What to do:
According to the article on Ramallah's economy, why has the economy been growing recently? Answer in one or two sentences.

Segment Start: Document extract

Bassem Roomie
The Media Line
February 6, 2008 - 7:57pm
http://www.themedialine.org/news/news_detail.asp?NewsID=20472


Things feel different these days in Ramallah, the de facto and economic capital of the Palestinian Authority, and its seat of government. The markets are crowded with shoppers. Stores are well-stocked with goods, dozens of brand new cars have appeared on the streets. And all over downtown Ramallah are banners and posters heralding the launching of new businesses—like flowers after rain.

 
These signs of increasing prosperity reflected in businesses all along the high street reflect a recent boost in the economy, which has been growing ever since the Western countries resumed financial support to the Palestinians.
 
The foreign money supply, the gas that keeps the Palestinian economy chugging, was frozen when Hamas won the elections in 2006, and then released when Hamas took over in Gaza last June.

Segment End: Document extract
Segment Start: Supplied information

Relaxed point defects in SrCaSSe (R3m)

Each is one defect in a periodic cell, named by the atoms that it adds and removes. Nearby atoms may have rearranged, and its site needn't be the most stable one. Unless it was free, the lattice is the bulk crystal's, which may come from another functional.

Se in place of one Sr atom (Ca12S12Se13Sr11, charge -3, atomic moments summing to 0.7 μB), relaxed in r2SCAN:
48
Lattice="-8.4631 2.4431 -6.9222 -2.1158 -8.5508 -6.9222 -10.5789 1.2215 6.9222" pbc="T T T"
Ca -10.57 -3.689 -10.25
S -6.365 -6.097 -8.691
S -10.552 -6.115 -8.618
S -12.739 -2.496 -8.593
S -8.434 -2.441 -8.634
Sr -17.018 -4.901 -6.864
Sr -12.699 -4.898 -6.891
Sr -8.432 -4.92 -6.915
Sr -14.785 -1.196 -6.893
Sr -10.525 -1.233 -6.876
Sr -6.361 -1.176 -6.898
Se -10.549 -3.7 -5.054
Se -6.368 -3.735 -5.088
Se -12.649 0.075 -5.057
Se -8.425 -7.341 -5.038
Se -14.801 -3.651 -5.03
Se -8.449 -0.066 -4.952
Se -18.993 -3.628 -4.937
Se -4.331 -7.269 -4.72
Ca -4.37 -2.58 -3.417
Ca -12.657 -2.28 -3.4
Ca -6.367 1.231 -3.369
Ca -14.743 -6.116 -3.277
Ca -6.404 -6.123 -3.256
Ca -8.466 -2.451 -3.325
Ca -16.912 -2.439 -3.303
Ca -14.764 1.22 -3.323
Ca -10.513 1.245 -3.322
Ca -10.656 -6.151 -3.21
S -12.436 -4.427 -1.934
S -2.42 -1.687 -1.932
S -16.747 2.349 -1.815
S -8.459 -4.884 -1.692
S -14.797 -1.245 -1.723
S -10.526 -1.154 -1.703
S -6.341 -1.227 -1.725
S -12.707 2.409 -1.657
Se -13.527 -6.905 -0.904
Sr -3.905 0.019 -0.051
Sr -14.636 -3.961 -0.03
Sr -12.701 -0.049 0.034
Sr -8.406 -0.007 0.04
Sr -10.557 -3.684 0.072
Se -12.691 -2.491 1.883
Se -8.442 -2.426 1.923
Se -14.803 1.2 1.913
Se -10.571 1.206 1.891
Ca -10.599 -1.114 3.742

Se in place of one Ca atom (Ca11S12Se13Sr12, charge +2), loosely relaxed in r2SCAN:
48
Lattice="-8.4631 2.4431 -6.9222 -2.1158 -8.5508 -6.9222 -10.5789 1.2215 6.9222" pbc="T T T"
Ca -10.576 -3.668 -10.278
S -10.573 -6.108 -8.661
S -6.344 -6.12 -8.653
S -12.682 -2.438 -8.654
S -8.468 -2.435 -8.651
Sr -12.718 -4.878 -6.967
Sr -8.435 -4.873 -6.967
Sr -10.577 -1.186 -6.954
Sr -21.148 -4.882 -6.92
Sr -16.927 -4.877 -6.924
Sr -4.23 -4.89 -6.901
Sr -14.813 -1.226 -6.907
Sr -6.345 -1.225 -6.898
Se -4.27 -7.33 -5.044
Se -19.045 -3.67 -5.034
Se -14.799 -3.667 -5.04
Se -6.35 -3.671 -5.038
Se -12.696 -0.004 -5.046
Se -8.478 -0.038 -5.046
Se -10.569 -3.92 -4.852
Se -8.677 -7.199 -4.848
Se -10.575 -6.12 -3.469
Ca -16.931 -2.447 -3.354
Ca -4.222 -2.44 -3.358
Ca -6.347 1.221 -3.357
Ca -14.835 -6.079 -3.314
Ca -6.311 -6.082 -3.309
Ca -12.729 -2.439 -3.314
Ca -8.421 -2.434 -3.31
Ca -14.819 1.18 -3.315
Ca -10.574 1.221 -3.346
S -12.61 -4.939 -1.833
S -8.547 -4.94 -1.848
S -10.585 -1.219 -1.754
S -2.113 -1.223 -1.754
S -12.693 2.43 -1.753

Segment End: Supplied information

Task response:
The economy has been growing ever since the Western countries resumed financial support to the Palestinians. That foreign money supply had been frozen when Hamas won the elections in 2006 and was released when Hamas took over in Gaza.